In a controlled laboratory experiment, a research team at Bond University demonstrated that typical open-concept office noise increases negative mood by 25% and the physical stress response by 34%—as measured by heart rate and skin conductance—after just eight minutes of noise exposure. In real-world office settings, where employees are exposed to these noise levels for hours on end, these effects are correspondingly more pronounced. (Sander et al., Journal of Management & Organization, 2021)

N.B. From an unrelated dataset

According to RPBE, the (100) surface of Cu6TiVSe8 (F-43m) (remark: relaxed again to a volume 9% larger than its try's) has a RPBE-calculated hydrogen adsorption energy ΔE_H* of 0.31 eV, a *OH adsorption energy ΔE from RPBE of 0.62 eV and an energy of adsorption of H minus that of OH using the Hammer–Hansen–Nørskov revised PBE (RPBE) functional of -0.31 eV. According to RPBE, the (210) surface of tetragonal Ba-Ag-Zn compound BaAg9Zn2 (I41/amd) (remark: relaxed again to a volume 8% larger than its try's) has a RPBE-calculated hydrogen adsorption energy ΔE_H* of 0.078 eV, a *CO adsorption energy ΔE from RPBE of -0.13 eV and an energy of adsorption of H minus that of CO using the Hammer–Hansen–Nørskov revised PBE (RPBE) functional of 0.21 eV. According to RPBE, the (20-1) surface of monoclinic Zr5As2Te4 (C2/m) (slab: large) has a RPBE-calculated hydrogen adsorption energy ΔE_H* of -0.13 eV. At the RPBE level, the (111) surface of tetragonal Co-Mn-Ga compound Co2MnGa (P4/mmm) (slab: large) shows a RPBE-calculated hydrogen adsorption energy ΔE_H* of -0.62 eV, a RPBE-calculated sulfur adsorption energy ΔE_S* of -1.82 eV and a hydrogen adsorption energy minus sulfur adsorption energy calculated with the RPBE functional of 1.20 eV. According to RPBE, the (010) surface of GdRhIn2 (Cmcm) has a RPBE-calculated hydrogen adsorption energy ΔE_H* of -0.01 eV, a *CH3 adsorption energy ΔE from RPBE of 0.86 eV and an energy of adsorption of H minus that of CH3 using the Hammer–Hansen–Nørskov revised PBE (RPBE) functional of -0.87 eV. At the RPBE level, the (110) surface of CsCl-type HfRh shows a RPBE-calculated hydrogen adsorption energy ΔE_H* of -0.449 eV. According to RPBE, the (111) surface of L12 TiCo3 has a RPBE-calculated hydrogen adsorption energy ΔE_H* of -0.67 eV, a *OH adsorption energy ΔE from RPBE of -0.84 eV and an energy of adsorption of H minus that of OH using the Hammer–Hansen–Nørskov revised PBE (RPBE) functional of 0.17 eV. At the RPBE level, the (100) surface of orthorhombic Ca-Rh-Sn compound CaRh2Sn4 (Pnma) shows a RPBE-calculated hydrogen adsorption energy ΔE_H* of -0.02 eV, a *CO adsorption energy ΔE from RPBE of -0.991 eV and an energy of adsorption of H minus that of CO using the Hammer–Hansen–Nørskov revised PBE (RPBE) functional of 0.97 eV. According to RPBE, the (10-10) surface of Ti2SnC MAX phase (P63/mmc) (slab: large) has a RPBE-calculated hydrogen adsorption energy ΔE_H* of 0.13 eV, a *OH adsorption energy ΔE from RPBE of -0.87 eV and an energy of adsorption of H minus that of OH using the Hammer–Hansen–Nørskov revised PBE (RPBE) functional of 1.00 eV. According to RPBE, the (01-11) surface of trigonal barium disilicide has a RPBE-calculated hydrogen adsorption energy ΔE_H* of -0.27 eV, a RPBE-calculated nitrogen adsorption energy ΔE_N* of -0.37 eV and a hydrogen adsorption energy minus nitrogen adsorption energy calculated with the RPBE functional of 0.105 eV. At the RPBE level, the (110) surface of tetragonal zirconium telluride Zr5Te4 (I4/m) (slab: large) shows a RPBE-calculated hydrogen adsorption energy ΔE_H* of -0.52 eV. At the RPBE level, the (10-11) surface of Y2Mn2Co15 (R-3m) (slab: large) shows a RPBE-calculated hydrogen adsorption energy ΔE_H* of -0.55 eV, a RPBE-calculated sulfur adsorption energy ΔE_S* of -2.364 eV and a hydrogen adsorption energy minus sulfur adsorption energy calculated with the RPBE functional of 1.82 eV. At the RPBE level, the (001) surface of orthorhombic Ca-Mg-Zn compound Ca2MgZn2 (Immm) shows a RPBE-calculated hydrogen adsorption energy ΔE_H* of -0.29 eV. At the RPBE level, the (11-21) surface of hexagonal Ca-Pd-Pb compound CaPdPb (P-62m) shows a RPBE-calculated hydrogen adsorption energy ΔE_H* of -0.20 eV. According to RPBE, the (001) surface of tetragonal manganese gallium nitride Mn7GaN2 (P4/mmm) has a RPBE-calculated hydrogen adsorption energy ΔE_H* of -0.08 eV, a RPBE-calculated nitrogen adsorption energy ΔE_N* of -0.61 eV and a hydrogen adsorption energy minus nitrogen adsorption energy calculated with the RPBE functional of 0.53 eV. According to RPBE, the (001) surface of stannite CZTS (remark: relaxed again to a volume 8% larger than its try's) has a RPBE-calculated hydrogen adsorption energy ΔE_H* of 0.79 eV, a *OH adsorption energy ΔE from RPBE of 1.37 eV and an energy of adsorption of H minus that of OH using the Hammer–Hansen–Nørskov revised PBE (RPBE) functional of -0.58 eV. According to RPBE, the (101) surface of tetragonal Ca-In compound CaIn (I4/mmm) has a RPBE-calculated hydrogen adsorption energy ΔE_H* of -0.20 eV, a *CH3 adsorption energy ΔE from RPBE of 0.59 eV and an energy of adsorption of H minus that of CH3 using the Hammer–Hansen–Nørskov revised PBE (RPBE) functional of -0.79 eV. At the RPBE level, the (311) surface of orthorhombic tantalum osmium boride TaOsB (Pmma) shows a RPBE-calculated hydrogen adsorption energy ΔE_H* of -0.85 eV, a RPBE-calculated nitrogen adsorption energy ΔE_N* of -1.51 eV and a hydrogen adsorption energy minus nitrogen adsorption energy calculated with the RPBE functional of 0.66 eV. At the RPBE level, the (001) surface of tetragonal yttrium silver telluride YAgTe2 (P-421m) shows a RPBE-calculated hydrogen adsorption energy ΔE_H* of 1.24 eV. At the RPBE level, the (131) surface of orthorhombic Zr-Cd-In compound Zr2CdIn3 (Cmmm) shows a RPBE-calculated hydrogen adsorption energy ΔE_H* of -0.68 eV. At the RPBE level, the (110) surface of cubic Ti-Re-In compound Ti2ReIn (Fm-3m) (slab: large) shows a RPBE-calculated hydrogen adsorption energy ΔE_H* of -0.92 eV. According to RPBE, the (01-12) surface of rhombohedral Zr8O2N3 (R-3m) has a RPBE-calculated hydrogen adsorption energy ΔE_H* of -0.68 eV, a RPBE-calculated oxygen adsorption energy ΔE_O* of -2.65 eV and a hydrogen adsorption energy minus oxygen adsorption energy calculated with the RPBE functional of 1.97 eV. At the RPBE level, the (0001) surface of Ba3Ir2O9 (R-3m) (slab: large) shows a RPBE-calculated hydrogen adsorption energy ΔE_H* of -0.85 eV, a *CH3 adsorption energy ΔE from RPBE of 0.49 eV and an energy of adsorption of H minus that of CH3 using the Hammer–Hansen–Nørskov revised PBE (RPBE) functional of -1.34 eV. According to RPBE, the (011) surface of ZrTiSi2 (Pmn21) (slab: large) has a RPBE-calculated hydrogen adsorption energy ΔE_H* of -1.186 eV. At the RPBE level, the (211) surface of Ti3Si2 (P4/mbm) shows a RPBE-calculated hydrogen adsorption energy ΔE_H* of -1.11 eV. According to RPBE, the (112) surface of tetragonal cerium nickel copper germanide CeNiCuGe2 (P4/nmm) has a RPBE-calculated hydrogen adsorption energy ΔE_H* of -0.43 eV, a *CH3 adsorption energy ΔE from RPBE of 0.59 eV and an energy of adsorption of H minus that of CH3 using the Hammer–Hansen–Nørskov revised PBE (RPBE) functional of -1.01 eV. According to RPBE, the (010) surface of orthorhombic Mn-Zn compound Mn3Zn11 (Immm) has a RPBE-calculated hydrogen adsorption energy ΔE_H* of -0.09 eV, a *OH adsorption energy ΔE from RPBE of -0.51 eV and an energy of adsorption of H minus that of OH using the Hammer–Hansen–Nørskov revised PBE (RPBE) functional of 0.42 eV. At the RPBE level, the (102) surface of tetragonal Co-Ni-Ga compound CoNiGa2 (P4/mmm) shows a RPBE-calculated hydrogen adsorption energy ΔE_H* of -0.16 eV. At the RPBE level, the (10-11) surface of trigonal barium ruthenium oxide BaRu2O6 (P-31m) (slab: large) shows a RPBE-calculated hydrogen adsorption energy ΔE_H* of -0.59 eV, a *CH3 adsorption energy ΔE from RPBE of 0.61 eV and an energy of adsorption of H minus that of CH3 using the Hammer–Hansen–Nørskov revised PBE (RPBE) functional of -1.20 eV. According to RPBE, the (100) surface of La3Ru2Ga2 (P21/m) has a RPBE-calculated hydrogen adsorption energy ΔE_H* of -0.598 eV, a *CO adsorption energy ΔE from RPBE of -1.71 eV and an energy of adsorption of H minus that of CO using the Hammer–Hansen–Nørskov revised PBE (RPBE) functional of 1.11 eV. According to RPBE, trigonal palladium sulfide Pd6S (P-31c) has a RPBE-calculated hydrogen adsorption energy ΔE_H* of -0.53 eV. According to RPBE, the (110) surface of cubic Ru-Cu-Ga compound RuCuGa2 (Fm-3m) (slab: large) has a RPBE-calculated hydrogen adsorption energy ΔE_H* of -0.208 eV.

Open-concept office layouts also significantly reduce face-to-face communication. In two field studies conducted with Fortune 500 companies, the volume of face-to-face interaction dropped by about 70% after the transition to an open-concept layout, while email and instant messaging traffic increased sharply. People who are constantly visible to everyone tend to withdraw inwardly and turn to digital channels. (Bernstein & Turban, Philosophical Transactions of the Royal Society B, Harvard Business School, 2018). The availability of private spaces is therefore an important factor in well-being.
How do I design a modern open-concept office?
A productive and employee-friendly open-concept office is created through spatial zoning based on activity, effective soundproofing, and space planning based on actual usage data. However, furniture and rules alone are not enough if the basic layout of the space does not suit the way people work.

How does zoning work in an open-concept office?
Zoning divides the open space into areas for different activities. This principle stems from the activity-based working concept, in which each type of work is assigned its own appropriate space:
This allows employees to choose a workspace that suits their current task and ensures they have the best possible conditions there.
What type of soundproofing is suitable for an open-concept office?
Effective soundproofing in an open-concept office is achieved through sound-absorbing materials and physical barriers. The combination of elements on the ceiling, on the floor, as well as room dividers and large plants reduces the noise level.
Acoustic panels on the ceiling and walls, sound-absorbing carpeting and rugs, and enclosed phone booths for video calls significantly reduce noise levels.
In cases where noise levels remain high despite these measures, the cause usually lies in the use of the space itself.
How does Desk Booking help optimize space in an open-concept office?
Desk Booking provides the data needed to plan an open-concept office according to actual needs. Rather than relying on assumptions, booking and occupancy data show which areas are regularly in use and which, by contrast, remain empty.
This leads to specific ways to adapt the space that allow for the redistribution and management of its use. For example, if the area designated for quiet work is consistently overbooked while spaces for collaboration remain empty, this is a measurable indicator that the layout needs to be redesigned.
PULT provides the necessary occupancy data: This allows you to analyze the use of your office space, and employees can reserve their seats in the appropriate zone.

How to Turn Your Open-Concept Office Into a Productive Workplace
An open-concept office becomes productive through zoning based on activity, effective soundproofing, and space planning based on actual usage data. The open space is preserved, and its weaknesses are eliminated through the right structure.